2. Tree of Life – Terrence Malick

Why you should be excited:

It’s a new Terrence Malick film.

Why I am excited:

It’s a new Terrence Malick film.

 

 

 

 

 

 

1. A Dangerous Method – David Cronenberg

Why you should be excited:

After the critical successes of A History of Violence and Eastern Promises, Cronenberg reunites for a third time with his current go to guy, Viggo Mortensen. This time they are tackling the friendship/rivalry between the infamous analysts Sigmund Freud and Carl Jung. Mortensen steps into Freud’s shoes and Michael Fassbender is handling the role of Jung. Set on the eve of WWI, it centers around the love triangle between the two influential cognitive thinkers and the pioneering female Russian psychoanalysts Sabina Spielrein (played by Keira Knightley). Vincent Cassel also makes an appearance as Freud’s disciple and future anarchist Otto Gross. With his last two films Cronenberg has more than demonstrated that he can step outside the genre of body horror that made him famous and still get legendary results. With two scene stealers on the scale of Mortensen and Fassbender chewing up every piece of scenery available, I am betting that this will be one of the best dramas of the year.

Why I am excited:

I have to admit that the plot is enough to put this at the top the list alone (though it does sound like a sociologist’s wet dream). But the real reason it is my number one most anticipated film of 2011 is the cast. Mortensen and Fassbender are my two favorite actors working today. And the idea of the two of them squaring off portraying historical figures of this magnitude all under the guidance of Cronenberg is almost too much for me to handle. While he has disappointed some of his die hard fan base with his last three movies, I have welcomed Cronenberg’s maturing into more realistic fare. The two films I’ve mentioned and  2002’s Spider had him displaying the horrors that exist in the human mind.  This is a departure from subjects that revolve around the external consternation of the science fiction world that he refined for over 20 years, so it will be interesting to see how Mortensen holds up against some of the other greats that have tried their luck at portraying Freud.

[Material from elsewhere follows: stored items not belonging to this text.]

Q: What does r2SCAN give for YSc2In2N5 (No. 8) (+4.5% biaxial strain in the (001) plane)?
A: The energy relative to the unstrained cell is 48.13 meV/atom and the mean in-plane stress, positive in tension is 11.82 GPa.

Task: estimate the Stillinger-Weber (force field) result for Cd4HgTe5 (No. 160) (+3% shear strain between [11-20] and [0001]).
Answer: energy relative to the unstrained cell 1.617 meV/atom and shear stress 0.507 GPa

Q: What does PET-OMAD-S (machine-learned potential) give for TaNb4Mo (Cmmm) (+2% uniaxial strain along [100])?
A: The energy relative to the unstrained cell is 2.824 meV/atom and the uniaxial stress, positive in tension is 2.681 GPa.

Q: What does PBEsol give for RbLi2BiBr3Cl3 (No. 1) (+1% biaxial strain in the (100) plane)?
A: The energy relative to the unstrained cell is 0.455 meV/atom and the mean in-plane stress, positive in tension is 0.229 GPa.

Task: estimate the PBEsol result for SrCuO2 (No. 63) (-3% biaxial strain in the (010) plane, other dimensions held).
Answer: energy relative to the unstrained cell 17.95 meV/atom and mean in-plane stress, positive in tension -7.371 GPa

Task: estimate the PET-OMAD-S (machine-learned potential) result for D0a TiCu3 (-0.5% uniaxial strain along [100]).
Answer: energy relative to the unstrained cell 0.237 meV/atom and uniaxial stress, positive in tension -1.193 GPa

Task: estimate the SevenNet-l3i5 (machine-learned potential) result for ScSbNi2O6 (R3) (-1.5% biaxial strain in the (11-20) plane, other dimensions held) (remark: not the ground state).
Answer: energy relative to the unstrained cell 6.160 meV/atom and mean in-plane stress, positive in tension -6.040 GPa

Task: estimate the CHGNet 0.3.0 (machine-learned potential) result for Pb3SnSe4 (No. 166) (-1% biaxial strain in the (0001) plane).
Answer: energy relative to the unstrained cell 0.332 meV/atom and mean in-plane stress, positive in tension -0.164 GPa

Task: estimate the PBEsol result for Rb2TlI3 (Immm) (+1.5% biaxial strain in the (001) plane).
Answer: energy relative to the unstrained cell 1.307 meV/atom and mean in-plane stress, positive in tension 0.304 GPa

Q: What does PBEsol give for ceria (CeO2) (Fm-3m) (+1.5% uniaxial strain along [001], other dimensions held)?
A: The energy relative to the unstrained cell is 2.854 meV/atom and the uniaxial stress, positive in tension is 5.207 GPa.

Q: What does r2SCAN give for Rb2AuCl (Cmcm) (-1.2% uniaxial strain along [010])?
A: The energy relative to the unstrained cell is 0.442 meV/atom and the uniaxial stress, positive in tension is -0.327 GPa.

Q: What does HSE06 give for hcp Au (P63/mmc) (-0.5% uniaxial strain along [11-20]) (remark: doubtful: the k-mesh, or the interpolation on it, may be too coarse)?
A: The energy relative to the unstrained cell is -0.427 meV/atom and the uniaxial stress, positive in tension is 0.621 GPa.

Q: What does MACE-MPA-0 (machine-learned potential) give for GeSi3 (No. 122) (-3% uniaxial strain along [100])?
A: The energy relative to the unstrained cell is 4.702 meV/atom and the uniaxial stress, positive in tension is -2.313 GPa.

Task: estimate the Stillinger-Weber (force field) result for CdHgZn2Se4 (No. 156) (+2.25% shear strain between [11-20] and [1-100]).
Answer: energy relative to the unstrained cell 1.215 meV/atom and shear stress 0.684 GPa

Task: estimate the PET-OMAD-S (machine-learned potential) result for PtAu4 (No. 87) (-0.75% biaxial strain in the (100) plane).
Answer: energy relative to the unstrained cell 0.588 meV/atom and mean in-plane stress, positive in tension -0.779 GPa

Q: What does SOGGA11 give for chalcopyrite ZnSiP2 (I-42d) (+0.5% biaxial strain in the (001) plane)?
A: The energy relative to the unstrained cell is 0.264 meV/atom and the mean in-plane stress, positive in tension is 0.544 GPa.

Q: What does PET-OMat-S (machine-learned potential) give for CaO2 (C2/c) (-4.5% biaxial strain in the (001) plane)?
A: The energy relative to the unstrained cell is 32.69 meV/atom and the mean in-plane stress, positive in tension is -9.613 GPa.

Q: What does PBEsol+D3 give for Al3PAs2 (I-4m2) (-1% biaxial strain in the (001) plane)?
A: The energy relative to the unstrained cell is 1.579 meV/atom and the mean in-plane stress, positive in tension is -1.161 GPa.

Q: What does PBEsol give for powellite (CaMoO4) (+2% uniaxial strain along [001])?
A: The energy relative to the unstrained cell is 1.567 meV/atom and the uniaxial stress, positive in tension is 1.934 GPa.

Special Feature: A Brief History of Freud in Cinema!

The first notable portrayal of the Austrian turn-of-the-century mama’s boy was Montgomery Clift in 1962’s little seen John Huston picture, Freud. The remainder of the 60’s would see the character of Freud pop up as bit parts in American TV shows such as The Twilight Zone, Bewitched and I Dream of Jeanie. In the 70’s Freud lived mostly in made for TV movies. The only real gem in this decade was the Sherlock Holmes’ adventure The Seven-Per-Cent Solution from 1976. It featured Alan Arkin as the wizard of id trying to cure Holmes of his cocaine habit. Freud is used in the early 80’s rather well in two rather ludicrous comedies. The first is 1983’s Lovesick, where we see Sigmund (played by Alec Guiness) in ghost form giving love advice to Dudley Moore. And 1984’s cult favorite The Secret Diary of Sigmund Freud, starring none other than Bud Cort as the psycho-sexual psychotherapist (and his real-life wife Carol Kane as Mrs. Freud). The remainder of the 80’s had Freud continue to show up randomly to give people advice, the best use in Bill and Ted’s Excellent Adventure. BBC did do a self titled mini-series, but unfortunately that was only seen by a handful of elderly Brits. Since then, not many notable entries have been added to Freud’s IMDB page (besides Max von Sydow in an episode of The Young Adventures of Indiana Jones), so the door is wide open for Viggo to stake his claim as the ultimate celluloid Freud (Cellufreud?).

Honorable Mentions of 2011 (in no particular order and ever-growing):

The Cold Light of Day – Mabrouk El Mechri

The Ides of March – George Clooney

Contagion – Steven Soderbergh

Moneyball – Bennett Miller

Crazy Stupid Love – Glenn Ficarra , John Requa

The Beaver – Jodie Foster

Jane Eyre – Cary Fukunaga

Rise of the Apes – Rupert Wyatt

Melancholia – Lars von Trier

13 Assassins – Takashi Miike

Immortals – Tarsem Singh

30 Minutes or Less – Ruben Fleischer

Dream House – Jim Sheridan

The Thing – Matthijs van Heijningen Jr.